## What to produce
Repeat the entries below in full, with every character unchanged.

## Record set
_ _ _ _ _

* ScCu3Ga2 in P6/mmm, No. 191, along: 0 0 1: DFT (r2SCAN) c-axis ideal tensile strength σ_ideal 17.1 GPa, ε at σ_max in tension 20 %
* ordered ZnSe0.5S0.5 in R3m, No. 160: hybrid DFT (HSE06) calculated minimum direct band gap 2.62 eV, calculated energy gap including spin-orbit interaction 2.49 eV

Compound; Space group; Functional; Remark; Magnetic moment per atom [μB/atom]
monoclinic FeCoZnCuS4; Pc, #7; r2SCAN+rVV10; -; 0.2
CaMnS2; C2/c; r2SCAN+rVV10; -; 0.0
tetragonal Ti4YLa4N10; I4/mmm, #139; DFT-HSE06; -; 0.0
LaNiB; Pbam; DFT-r2SCAN; -; 0.0
orthorhombic Bi2Ga4O10; P2_12_12, #18; r2SCAN+rVV10; -; 0.0
triclinic V2TiS7; P-1, #2; r2SCAN+rVV10; the magnetic order is undecided; 0.2
monoclinic SnNiLa2O6; P2_1/c, #14; DFT-HSE06; -; 0.0
trigonal Sn2InCo; P-3m1, #164; DFT-r2SCAN; the magnetic order is undecided; 0.0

Li2Pd3SSe8 [R-3m] by GGA-PBE → volume per atom 22 Å³/atom
RbW2O6 [Fd-3m], (001) in-plane biaxial strain of +1.6% by PET-OMAD-S (machine-learned potential) → volume per atom 16 Å³/atom
ordered NbSSe0.5Te0.5 [P3m1] by PBE+D3(BJ) → volume per atom 21 Å³/atom
Ta2Nb3N5 [R-3m], at 10 GPa by PET-OMat-S (machine-learned potential) → volume per atom 11 Å³/atom
CdZn2O3 [I-4m2] by PET-OMat-S (machine-learned potential) → volume per atom 14 Å³/atom
WVO4 [Cmmm], (010) in-plane biaxial strain of -1% by MACE-MPA-0 (machine-learned potential) (remark: doubtful: it relaxed to a cell whose proportions differ from the given one's by over 8%) → volume per atom 11 Å³/atom
PtNiAl3 [P3m1], at 4 GPa by TPSS → volume per atom 15 Å³/atom
TaP [P-6m2], (11-20) in-plane biaxial strain of -1.5% by PET-OMat-S (machine-learned potential) → volume per atom 16 Å³/atom
CsReN2F2 [C2/c], uniaxially strained by +1% along [100] by PET-OMat-S+D3(BJ) (machine-learned potential) → volume per atom 19 Å³/atom
MgZnO2 [R-3m], +1% uniaxial strain along [0001] by r²SCAN → volume per atom 10 Å³/atom
antiperovskite Ca3SnO, uniaxially strained by +1.5% along [001] by CHGNet 0.3.0+D3(BJ) (machine-learned potential) → volume per atom 22 Å³/atom [experiment: unstrained Ca3SnO (Pm-3m): volume = 22.59 Å³/atom (diffraction)]
TiMoSi2 [P2_1/m] by GGA-PBEsol → volume per atom 14 Å³/atom
Ge2Si5C5 [Cm], at 16 GPa by r²SCAN (remark: doubtful: the cells may differ in a second way, such as a distortion that only some of them made, so their differences needn't come from the stated change) → volume per atom 12 Å³/atom
BaCaMg4P4 [P2/m], +1% biaxial strain in the (100) plane by r²SCAN → volume per atom 24 Å³/atom
CaCu2O2 [I4_1/amd], at 15 GPa by PET-MAD-S 1.6+D3(BJ) (machine-learned potential) → volume per atom 11 Å³/atom
ordered Ga0.75Al0.25Sb [P3m1] by PET-OMAD-S+D3(BJ) (machine-learned potential) → volume per atom 28 Å³/atom
CsO [Immm] by PET-MAD-S 1.6 (machine-learned potential) → volume per atom 26 Å³/atom [experiment: volume = 26.11 Å³/atom (diffraction)]
perovskite MgGeO3 [Pnma], -3% uniaxial strain along [001] by PBE+D3 → volume per atom 9 Å³/atom [experiment: unstrained MgGeO3 (C2/c): volume = 10.88 Å³/atom (293 K, diffraction)]
WSSe [P-3m1] by GFN1-xTB (tight binding) → volume per atom 18 Å³/atom
CoSc2SnO6 [P-6m2] by rigid-ion Morse (force field) → volume per atom 12 Å³/atom
RbPbI3 [Pm-3m], at 2 GPa by GGA-PBE → volume per atom 46 Å³/atom
hcp Fe [P6_3/mmc] by GGA-PBE → volume per atom 10 Å³/atom [experiment: Fe (Im-3m): volume = 11.73 Å³/atom (diffraction)]
ordered Sc0.6In0.4N [C2/m] by PET-OMAD-S (machine-learned potential) → volume per atom 12 Å³/atom
SnCdO2 [Pm], at 16 GPa by MACE-MPA-0+D3(BJ) (machine-learned potential) → volume per atom 13 Å³/atom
DFT results

LDA gives TeAsCl (P3m1) an average volume per atom of 25.0 Å3/atom.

Simulation summary

Pd6CuAuIn2 (space group C2), 1 + 1 superlattice / r²SCAN+SOC (remark: doubtful: it includes the strain energy of another functional's geometry) / E_form: -0.38 eV atom⁻¹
SbSe3Sn(10-1) surface [P21/m, #11], outermost layer Se, subsurface Sb, Se, Se, Sn and Se by r²SCAN+rVV10 → surface energy 0.4 J/m2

_ _ _ _ _

## Reply
* ScCu3Ga2 in P6/mmm, No. 191, along: 0 0 1: DFT (r2SCAN) c-axis ideal tensile strength σ_ideal 17.1 GPa, ε at σ_max in tension 20 %
* ordered ZnSe0.5S0.5 in R3m, No. 160: hybrid DFT (HSE06) calculated minimum direct band gap 2.62 eV, calculated energy gap including spin-orbit interaction 2.49 eV

Compound; Space group; Functional; Remark; Magnetic moment per atom [μB/atom]
monoclinic FeCoZnCuS4; Pc, #7; r2SCAN+rVV10; -; 0.2
CaMnS2; C2/c; r2SCAN+rVV10; -; 0.0
tetragonal Ti4YLa4N10; I4/mmm, #139; DFT-HSE06; -; 0.0
LaNiB; Pbam; DFT-r2SCAN; -; 0.0
orthorhombic Bi2Ga4O10; P2_12_12, #18; r2SCAN+rVV10; -; 0.0
triclinic V2TiS7; P-1, #2; r2SCAN+rVV10; the magnetic order is undecided; 0.2
monoclinic SnNiLa2O6; P2_1/c, #14; DFT-HSE06; -; 0.0
trigonal Sn2InCo; P-3m1, #164; DFT-r2SCAN; the magnetic order is undecided; 0.0

Li2Pd3SSe8 [R-3m] by GGA-PBE → volume per atom 22 Å³/atom
RbW2O6 [Fd-3m], (001) in-plane biaxial strain of +1.6% by PET-OMAD-S (machine-learned potential) → volume per atom 16 Å³/atom
ordered NbSSe0.5Te0.5 [P3m1] by PBE+D3(BJ) → volume per atom 21 Å³/atom
Ta2Nb3N5 [R-3m], at 10 GPa by PET-OMat-S (machine-learned potential) → volume per atom 11 Å³/atom
CdZn2O3 [I-4m2] by PET-OMat-S (machine-learned potential) → volume per atom 14 Å³/atom
WVO4 [Cmmm], (010) in-plane biaxial strain of -1% by MACE-MPA-0 (machine-learned potential) (remark: doubtful: it relaxed to a cell whose proportions differ from the given one's by over 8%) → volume per atom 11 Å³/atom
PtNiAl3 [P3m1], at 4 GPa by TPSS → volume per atom 15 Å³/atom
TaP [P-6m2], (11-20) in-plane biaxial strain of -1.5% by PET-OMat-S (machine-learned potential) → volume per atom 16 Å³/atom
CsReN2F2 [C2/c], uniaxially strained by +1% along [100] by PET-OMat-S+D3(BJ) (machine-learned potential) → volume per atom 19 Å³/atom
MgZnO2 [R-3m], +1% uniaxial strain along [0001] by r²SCAN → volume per atom 10 Å³/atom
antiperovskite Ca3SnO, uniaxially strained by +1.5% along [001] by CHGNet 0.3.0+D3(BJ) (machine-learned potential) → volume per atom 22 Å³/atom [experiment: unstrained Ca3SnO (Pm-3m): volume = 22.59 Å³/atom (diffraction)]
TiMoSi2 [P2_1/m] by GGA-PBEsol → volume per atom 14 Å³/atom
Ge2Si5C5 [Cm], at 16 GPa by r²SCAN (remark: doubtful: the cells may differ in a second way, such as a distortion that only some of them made, so their differences needn't come from the stated change) → volume per atom 12 Å³/atom
BaCaMg4P4 [P2/m], +1% biaxial strain in the (100) plane by r²SCAN → volume per atom 24 Å³/atom
CaCu2O2 [I4_1/amd], at 15 GPa by PET-MAD-S 1.6+D3(BJ) (machine-learned potential) → volume per atom 11 Å³/atom
ordered Ga0.75Al0.25Sb [P3m1] by PET-OMAD-S+D3(BJ) (machine-learned potential) → volume per atom 28 Å³/atom
CsO [Immm] by PET-MAD-S 1.6 (machine-learned potential) → volume per atom 26 Å³/atom [experiment: volume = 26.11 Å³/atom (diffraction)]
perovskite MgGeO3 [Pnma], -3% uniaxial strain along [001] by PBE+D3 → volume per atom 9 Å³/atom [experiment: unstrained MgGeO3 (C2/c): volume = 10.88 Å³/atom (293 K, diffraction)]
WSSe [P-3m1] by GFN1-xTB (tight binding) → volume per atom 18 Å³/atom
CoSc2SnO6 [P-6m2] by rigid-ion Morse (force field) → volume per atom 12 Å³/atom
RbPbI3 [Pm-3m], at 2 GPa by GGA-PBE → volume per atom 46 Å³/atom
hcp Fe [P6_3/mmc] by GGA-PBE → volume per atom 10 Å³/atom [experiment: Fe (Im-3m): volume = 11.73 Å³/atom (diffraction)]
ordered Sc0.6In0.4N [C2/m] by PET-OMAD-S (machine-learned potential) → volume per atom 12 Å³/atom
SnCdO2 [Pm], at 16 GPa by MACE-MPA-0+D3(BJ) (machine-learned potential) → volume per atom 13 Å³/atom
DFT results

LDA gives TeAsCl (P3m1) an average volume per atom of 25.0 Å3/atom.

Simulation summary

Pd6CuAuIn2 (space group C2), 1 + 1 superlattice / r²SCAN+SOC (remark: doubtful: it includes the strain energy of another functional's geometry) / E_form: -0.38 eV atom⁻¹
SbSe3Sn(10-1) surface [P21/m, #11], outermost layer Se, subsurface Sb, Se, Se, Sn and Se by r²SCAN+rVV10 → surface energy 0.4 J/m2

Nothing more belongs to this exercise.